In machine learning, support vector machines (SVM) are supervised learning models with associated learning algorithms that analyze data used for classification and regression analysis. Given a set of training examples, each is marked as belonging to one or the other of two categories, an SVM training algorithm builds a model that assigns new examples to one category or the other, making it a non-probabilistic binary linear classifier. An SVM model is a representation of the examples as points in space, mapped so that the examples of the separate categories are divided by a clear gap that is as wide as possible.
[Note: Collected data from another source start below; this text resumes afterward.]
Within ML-RPBE, a Hf6FeZn2(10-10) slab in P-62m is found to have an adsorption energy of OH by RPBE of -2.27 eV.
a 2H Cu3Al martensite(001) slab was studied in an ML model of the study of adsorption in HSE06 (starting from r²SCAN's structures), where its adsorption energy of S by HSE06 equals -1.24 eV.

# A fitted model's guesses (not calculations)

| formula | theory | remark | tensile modulus [GPa] |
|---|---|---|---|
| amorphous Zr-Ge-Ga-O (cation ratio Zr:Ge:Ga = 56:27:17) | ML-r2SCAN+rVV10 | a learned potential made the glass | 114 |
| amorphous Zn-Sn-Ga-O (cation ratio Zn:Sn:Ga = 52:34:14) | ML-r2SCAN+rVV10 | a learned potential made the glass | 112 |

# Machine-learning estimates

Q: What does ML-r²SCAN+rVV10 give for the (111) LuTi4Te4Se4 surface in F-43m, No. 216?
A: The γ_surf is 0.5 J/m^2.

Task: estimate the ML-r²SCAN+rVV10 result for the (01-1) Bi2CrI7 surface in P1, No. 1.
Answer: γ_surf 0.2 J/m^2

Q: What does ML-r2SCAN give for the (112) Mg2SiO4 surface in I-42d, No. 122?
A: The γ_surf is 1.4 J/m^2.

Q: What does ML-r2SCAN give for the (011) KAuTe surface in Pmma, No. 51?
A: The γ_surf is 0.2 J/m^2.

Q: What does ML-r2SCAN give for the (110) ReYSb surface in I4mm, No. 107?
A: The γ_surf is 0.9 J/m^2.

Task: estimate the ML-r2SCAN result for the (2-1-12) SrMgCoF6 surface in P-31c, No. 163.
Answer: γ_surf 0.6 J/m^2

Task: estimate the ML-r2SCAN result for the (001) RbK2PtO4 surface in Pmma, No. 51.
Answer: γ_surf 0.3 J/m^2

Q: What does ML-r²SCAN+rVV10 give for the (210) BeZn3O4 surface in Pmn21, No. 31?
A: The γ_surf is 1.4 J/m^2.

Q: What does ML-r²SCAN+rVV10 give for the (10-10) W5Bi3 surface in P63/mcm, No. 193?
A: The γ_surf is 0.3 J/m^2.

Q: What does ML-r2SCAN give for the (111) ordered AuGa1.5Al0.5 surface in P4/mmm, No. 123?
A: The γ_surf is 0.7 J/m^2.

Q: What does ML-r²SCAN+D4 give for the (10-12) Y3SeCl7 surface in P3m1, No. 156?
A: The γ_surf is 0.3 J/m^2.

Q: What does ML-r²SCAN+rVV10 give for the (101) Sr9Sn3O2 surface in P4/mmm, No. 123?
A: The γ_surf is 0.8 J/m^2.

Q: What does ML-r2SCAN give for the (101) ScBO3 surface in Pnma, No. 62?
A: The γ_surf is 1.0 J/m^2.

Q: What does ML-r2SCAN give for the (22-1) AgGaHf2O6 surface in C2/c, No. 15?
A: The γ_surf is 0.9 J/m^2.

Q: What does ML-RPBE give for the (011) surface of Mg4Sn in P-1?
A: The γ_surf is 0.5 J/m^2.

Q: What does ML-r2SCAN give for the (31-2) surface of ScAl in C2/m?
A: The γ_surf is 1.4 J/m^2.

Estimates, from a fitted model

# ML-estimated stiffness coefficient C44 [GPa]; ML-estimated formation enthalpy [eV/atom]; ML-estimated shear modulus μ [GPa]
Ag-Pt compound Ag0.96Pt0.04 | 45.0 0.00 33.0
Ti-V compound Ti0.73V0.27 | 40.2 0.00 32.2
rubidium technetium fluoride (Rb5Tc2F13) | 12.8 -2.82 13.9
Nb-V compound Nb0.76V0.24 | 28.2 -0.03 38.7
SiRh3 | 95 -0.55 93
Fe0.8Mn0.2 (Fm-3m) | 137 0.01 81
InAsS4 | 19.4 -0.35 11.8
lanthanum nickel palladium sulfide (La2NiPdS6) | 36.2 -1.44 31.4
Estimates from a network trained on simulations for possibly hypothetical materials (not simulated directly).

HfMoAu in P4/nmm, (001) surface | an ML model of the study of adsorption in HSE06 (starting from r2SCAN's structures) | CO adsorption energy (HSE06) -1.0 eV
(210) ZrPdBi surface in Pnma, #62 | an ML model of the study of adsorption in HSE06 (starting from r2SCAN's structures) | OH adsorption energy (HSE06) -1.4 eV
ThAu2Ga2 in P4/nmm, (100) surface | an ML model of the study of adsorption in HSE06 (starting from r2SCAN's structures) | E_ads(F) from HSE06 -2.0 eV
(11-20) Ni2Ta9S6 surface in P-62m, #189 | ML-r2SCAN meta-GGA | E_ads(N) from r2SCAN -2.0 eV
(112) Ti2Co2In surface in Immm, #71 | ML-r2SCAN meta-GGA | r²SCAN adsorption energy of OH -1.8 eV
(101) CaYIrGe surface in Pnma, #62 | an ML model of the study of adsorption in HSE06 (starting from r2SCAN's structures) | CO adsorption energy (HSE06) -2.4 eV
(311) Li2BeCl4 surface in Fddd, #70 | ML-BEEF-vdW, on RPBE's structures | E_ads(H) from BEEF-vdW 1.8 eV
(001) CeIrIn5 surface in P4/mmm, #123 | an ML model of the study of adsorption in HSE06+D4 (starting from r2SCAN's structures) | HSE06-D4 E_ad of H -0.3 eV
(0001) Sc2MnRh3 surface in P6_3/mmc, #194 | ML-r2SCAN meta-GGA | E_ads(H) from r2SCAN -0.8 eV
(11-20) Ca3ScGaO6 surface in R3m, #160 | ML-r2SCAN meta-GGA | r²SCAN adsorption energy of H2O -1.2 eV
(0001) Cs2TiW3O12 surface in R-3m, #166 | an ML model of the study of adsorption in HSE06 (starting from r2SCAN's structures) | OH adsorption energy (HSE06) 1.7 eV
Zr2MgAu in P4/mmm, (001) surface | ML-RPBE | DFT-RPBE adsorption energy E_ads of O -2.7 eV
Hf3Cu3Sn7Rh3W6 in P-42m, (001) surface | ML-RPBE | DFT-RPBE adsorption energy E_ads of H -0.4 eV
(100) Cu2BeGeSe4 surface in I-4, #82 | ML-r2SCAN meta-GGA | E_ads(H) from r2SCAN -0.2 eV
HfZrSi2 in P21/m, (001) surface | ML-RPBE | DFT-RPBE adsorption energy E_ads of H -0.2 eV
Ta3Pd in P63/mmc, (21-30) surface | ML-RPBE | DFT-RPBE adsorption energy E_ads of N -2.4 eV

New examples are then mapped into that same space and are predicted to belong to a category based on which side of the gap they fall.

In addition to performing linear classification, SVMs can efficiently perform a non-linear classification using what is called the kernel trick, implicitly mapping their inputs into high-dimensional feature spaces.

In this project, Harp won’t touch the core code base of computing SVM. It will use LibSVM, which is an open source library and does parallel around LibSVM. And it is developed at the National Taiwan University and written in C++ with other programming languages’ APIs. LibSVM implements the SMO algorithm for kernelized support vector machines (SVMs), supporting classification and regression.

METHOD

The Harp based SVM algorithm works as follows:

  1. The training set of the algorithm is split into subsets.

  2. Each node trains sub dataset locally via LibSVM’s API.

  3. Allgather support vectors to global.

  4. Each node combines its training data and the global support vectors.

  5. Repeat Step 2 to 4 until support vectors don’t change any more.

The source code can be found in Harp GitHub repository by click Harp SVM.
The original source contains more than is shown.